◆ REQUIRED WORK: Copy the lines below that contain "case".

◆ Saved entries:
Segment Open

Simulation summary

DFT-r2SCAN gives LaSc3(BO3)4 (space group C2/c) a position of the strongest Raman peak of 1247 cm^-1, a percent area of the most intense Raman band of 8, a Raman scattering efficiency of the most intense mode of 18 ×10⁻⁹ per cm per sr, a total Raman scattering efficiency of 230 ×10⁻⁹ per cm per sr and a mean ε∞ of 3.50.

r²SCAN+rVV10 and r²SCAN gives GaAlSe3 (space group Cmc21) a position of the strongest Raman peak of 192 cm^-1, a percent area of the most intense Raman band of 32, a Raman scattering efficiency of the most intense mode of 1800 ×10⁻⁹ per cm per sr, a total Raman scattering efficiency of 5700 ×10⁻⁹ per cm per sr and a mean ε∞ of 6.80.

r²SCAN+rVV10 and r²SCAN predicts that Cs2TeO3 (space group P321) has a position of the strongest Raman peak of 767 cm^-1, a percent area of the most intense Raman band of 42, a Raman scattering efficiency of the most intense mode of 140 ×10⁻⁹ per cm per sr, a total Raman scattering efficiency of 330 ×10⁻⁹ per cm per sr and a mean ε∞ of 2.88.

DFT-r2SCAN gives Ag3GeF7 (space group Cm) a position of the strongest Raman peak of 90 cm^-1, a percent area of the most intense Raman band of 19, a Raman scattering efficiency of the most intense mode of 63 ×10⁻⁹ per cm per sr, a total Raman scattering efficiency of 330 ×10⁻⁹ per cm per sr and a mean ε∞ of 2.90.

DFT-r2SCAN gives ZnCr2O7 (space group P21) a position of the strongest Raman peak of 988 cm^-1, a percent area of the most intense Raman band of 13, a Raman scattering efficiency of the most intense mode of 220 ×10⁻⁹ per cm per sr, a total Raman scattering efficiency of 1700 ×10⁻⁹ per cm per sr and a mean ε∞ of 3.33.

DFT-r2SCAN predicts that BaAl2SiS6 (space group P1) has a position of the strongest Raman peak of 324 cm^-1, a percent area of the most intense Raman band of 36, a Raman scattering efficiency of the most intense mode of 410 ×10⁻⁹ per cm per sr, a total Raman scattering efficiency of 1100 ×10⁻⁹ per cm per sr and a mean ε∞ of 4.65.

DFT-r2SCAN gives CdBeO2 (space group I-42d) a position of the strongest Raman peak of 503 cm^-1, a percent area of the most intense Raman band of 72, a Raman scattering efficiency of the most intense mode of 410 ×10⁻⁹ per cm per sr, a total Raman scattering efficiency of 570 ×10⁻⁹ per cm per sr and a mean ε∞ of 4.25.

DFT-r2SCAN gives Sr2CuGaO3S (space group P4/nmm) a position of the strongest Raman peak of 287 cm^-1, a percent area of the most intense Raman band of 34, a Raman scattering efficiency of the most intense mode of 350 ×10⁻⁹ per cm per sr, a total Raman scattering efficiency of 1000 ×10⁻⁹ per cm per sr and a mean ε∞ of 4.88.

DFT-r2SCAN gives RbCa(CO3)F (space group P-62m) a position of the strongest Raman peak of 65 cm^-1, a percent area of the most intense Raman band of 31, a Raman scattering efficiency of the most intense mode of 36 ×10⁻⁹ per cm per sr, a total Raman scattering efficiency of 120 ×10⁻⁹ per cm per sr and a mean ε∞ of 2.34.

DFT-r2SCAN gives D03 Mn3Si a position of the strongest Raman peak of 299 cm^-1.

r²SCAN+rVV10 and r²SCAN gives Na(H3PO4)(HSO4) (space group P21) a position of the strongest Raman peak of 905 cm^-1, a percent area of the most intense Raman band of 15, a Raman scattering efficiency of the most intense mode of 35 ×10⁻⁹ per cm per sr, a total Raman scattering efficiency of 240 ×10⁻⁹ per cm per sr and a mean ε∞ of 2.28.

DFT-r2SCAN gives Heusler Co2ZrSn (space group Fm-3m) a position of the strongest Raman peak of 192 cm^-1.

DFT-r2SCAN predicts that Ag5PS4Cl2 (space group Amm2) has a position of the strongest Raman peak of 393 cm^-1, a percent area of the most intense Raman band of 38, a Raman scattering efficiency of the most intense mode of 1700 ×10⁻⁹ per cm per sr, a total Raman scattering efficiency of 4600 ×10⁻⁹ per cm per sr and a mean ε∞ of 5.70.

r²SCAN+rVV10 and r²SCAN predicts that Zn2TeSe (space group P-4m2) has a position of the strongest Raman peak of 191 cm^-1, a percent area of the most intense Raman band of 80, a Raman scattering efficiency of the most intense mode of 230 ×10⁻⁹ per cm per sr, a total Raman scattering efficiency of 280 ×10⁻⁹ per cm per sr and a mean ε∞ of 7.18.

DFT-r2SCAN gives Cs3Ga2F9 (space group P63/mmc) a position of the strongest Raman peak of 573 cm^-1, a percent area of the most intense Raman band of 36, a Raman scattering efficiency of the most intense mode of 19 ×10⁻⁹ per cm per sr, a total Raman scattering efficiency of 52 ×10⁻⁹ per cm per sr and a mean ε∞ of 2.20.

DFT-r2SCAN predicts that InAl2N3 (space group Cc) has a position of the strongest Raman peak of 574 cm^-1, a percent area of the most intense Raman band of 23, a Raman scattering efficiency of the most intense mode of 120 ×10⁻⁹ per cm per sr, a total Raman scattering efficiency of 520 ×10⁻⁹ per cm per sr and a mean ε∞ of 5.11.

DFT-r2SCAN gives RbBi(SCN)4 (space group P21212) a position of the strongest Raman peak of 89 cm^-1, a percent area of the most intense Raman band of 23, a Raman scattering efficiency of the most intense mode of 1300 ×10⁻⁹ per cm per sr, a total Raman scattering efficiency of 5400 ×10⁻⁹ per cm per sr and a mean ε∞ of 3.97.

DFT-r2SCAN gives CsSnF3 (space group Pnma) a position of the strongest Raman peak of 52 cm^-1, a percent area of the most intense Raman band of 16, a Raman scattering efficiency of the most intense mode of 35 ×10⁻⁹ per cm per sr, a total Raman scattering efficiency of 220 ×10⁻⁹ per cm per sr and a mean ε∞ of 2.69.

DFT-r2SCAN predicts that CsMgPO4 (space group P21/c) has a position of the strongest Raman peak of 1006 cm^-1, a percent area of the most intense Raman band of 28, a Raman scattering efficiency of the most intense mode of 18 ×10⁻⁹ per cm per sr, a total Raman scattering efficiency of 63 ×10⁻⁹ per cm per sr and a mean ε∞ of 2.40.

DFT-r2SCAN gives AgBiMo2O8 (space group I-4m2) a position of the strongest Raman peak of 884 cm^-1, a percent area of the most intense Raman band of 28, a Raman scattering efficiency of the most intense mode of 760 ×10⁻⁹ per cm per sr, a total Raman scattering efficiency of 2700 ×10⁻⁹ per cm per sr and a mean ε∞ of 4.52.

DFT-r2SCAN gives D03 TaW3 a position of the strongest Raman peak of 177 cm^-1.

DFT-r2SCAN predicts that NH4BePO4 (space group Pna21) has a position of the strongest Raman peak of 3127 cm^-1, a percent area of the most intense Raman band of 11, a Raman scattering efficiency of the most intense mode of 28 ×10⁻⁹ per cm per sr, a total Raman scattering efficiency of 260 ×10⁻⁹ per cm per sr and a mean ε∞ of 2.47.

DFT-r2SCAN gives perovskite SrHfS3 (space group Pnma) a position of the strongest Raman peak of 167 cm^-1, a percent area of the most intense Raman band of 21, a Raman scattering efficiency of the most intense mode of 390 ×10⁻⁹ per cm per sr, a total Raman scattering efficiency of 1900 ×10⁻⁹ per cm per sr and a mean ε∞ of 7.33.

DFT-r2SCAN predicts that TlZnAsO4 (space group P21) has a position of the strongest Raman peak of 835 cm^-1, a percent area of the most intense Raman band of 14, a Raman scattering efficiency of the most intense mode of 99 ×10⁻⁹ per cm per sr, a total Raman scattering efficiency of 710 ×10⁻⁹ per cm per sr and a mean ε∞ of 3.54.

DFT-r2SCAN predicts that NiAs-type IrSn (space group P63/mmc) has a position of the strongest Raman peak of 160 cm^-1.

DFT-r2SCAN predicts that BaGe4O9 (space group P321) has a position of the strongest Raman peak of 539 cm^-1, a percent area of the most intense Raman band of 21, a Raman scattering efficiency of the most intense mode of 72 ×10⁻⁹ per cm per sr, a total Raman scattering efficiency of 340 ×10⁻⁹ per cm per sr and a mean ε∞ of 3.24.

DFT-r2SCAN gives Ba2HfTiO6 (space group P4mm) a position of the strongest Raman peak of 572 cm^-1, a percent area of the most intense Raman band of 33, a Raman scattering efficiency of the most intense mode of 270 ×10⁻⁹ per cm per sr, a total Raman scattering efficiency of 820 ×10⁻⁹ per cm per sr and a mean ε∞ of 4.77.

DFT-r2SCAN predicts that Bi2MgHfO6 (space group R3) has a position of the strongest Raman peak of 72 cm^-1, a percent area of the most intense Raman band of 25, a Raman scattering efficiency of the most intense mode of 680 ×10⁻⁹ per cm per sr, a total Raman scattering efficiency of 2700 ×10⁻⁹ per cm per sr and a mean ε∞ of 5.16.

r²SCAN+rVV10 and r²SCAN gives 4H-SnSe2 (space group P63mc) a position of the strongest Raman peak of 188 cm^-1, a percent area of the most intense Raman band of 98, a Raman scattering efficiency of the most intense mode of 25000 ×10⁻⁹ per cm per sr, a total Raman scattering efficiency of 25000 ×10⁻⁹ per cm per sr and a mean ε∞ of 9.15. As measured, SnSe2 (P-3m1) has an electronic permittivity of 10.7 (in the basal plane).

DFT-r2SCAN predicts that LiDyW2O8 (space group P2/c) has a position of the strongest Raman peak of 921 cm^-1, a percent area of the most intense Raman band of 30, a Raman scattering efficiency of the most intense mode of 390 ×10⁻⁹ per cm per sr, a total Raman scattering efficiency of 1300 ×10⁻⁹ per cm per sr and a mean ε∞ of 4.06.

DFT-r2SCAN predicts that Bi2(SO4)3 (space group C2/c) has a position of the strongest Raman peak of 52 cm^-1, a percent area of the most intense Raman band of 14, a Raman scattering efficiency of the most intense mode of 99 ×10⁻⁹ per cm per sr, a total Raman scattering efficiency of 730 ×10⁻⁹ per cm per sr and a mean ε∞ of 3.20.

DFT-r2SCAN predicts that clinoenstatite (MgSiO3) (space group P21/c) has a position of the strongest Raman peak of 1011 cm^-1, a percent area of the most intense Raman band of 14, a Raman scattering efficiency of the most intense mode of 10 ×10⁻⁹ per cm per sr, a total Raman scattering efficiency of 71 ×10⁻⁹ per cm per sr and a mean ε∞ of 2.74. As measured, MgSiO3 (Pbca) has an electronic permittivity of 2.66 (along c, 60 K, polarised infrared reflectance).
First-principles data

SiO₂(101) (α-cristobalite, single SiOH: 4.9 nm⁻²), surface O atom (bonded to H and Si, and to Al of the adsorbate; level with the adsorbate-free surface's top heavy atom) beside intact adsorbed AlMe, surface coverage 0.61 nm⁻² by PBEsol ΔSCF on r2SCAN+rVV10 geometries (remark: its lab check passed, but had no case like this) → E_B(O 1s) (adsorbate-free surface E_vac = 0, calibrated to one experimental line) 538.99 eV, O 1s relative binding energy (substrate line set to zero) 1.05 eV
amorphous Al2O3 with 7.2 OH per nm², O atom (bonded to C, and to Al of the surface) of intact adsorbed CoCp(CO)2, coverage 0.90 per nm² by PBEsol ΔSCF on r2SCAN+rVV10 geometries (remark: its lab check passed, but had no case like this; one small patch, and a learned potential made the glass; the surface is metastable, as it has a lower form) → E_B(O 1s) (adsorbate-free surface E_vac = 0, calibrated to one experimental line) 539.19 eV, O 1s relative binding energy (substrate line set to zero) 3.15 eV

Segment Closed

◆ FINISHED TASK:
SiO₂(101) (α-cristobalite, single SiOH: 4.9 nm⁻²), surface O atom (bonded to H and Si, and to Al of the adsorbate; level with the adsorbate-free surface's top heavy atom) beside intact adsorbed AlMe, surface coverage 0.61 nm⁻² by PBEsol ΔSCF on r2SCAN+rVV10 geometries (remark: its lab check passed, but had no case like this) → E_B(O 1s) (adsorbate-free surface E_vac = 0, calibrated to one experimental line) 538.99 eV, O 1s relative binding energy (substrate line set to zero) 1.05 eV
amorphous Al2O3 with 7.2 OH per nm², O atom (bonded to C, and to Al of the surface) of intact adsorbed CoCp(CO)2, coverage 0.90 per nm² by PBEsol ΔSCF on r2SCAN+rVV10 geometries (remark: its lab check passed, but had no case like this; one small patch, and a learned potential made the glass; the surface is metastable, as it has a lower form) → E_B(O 1s) (adsorbate-free surface E_vac = 0, calibrated to one experimental line) 539.19 eV, O 1s relative binding energy (substrate line set to zero) 3.15 eV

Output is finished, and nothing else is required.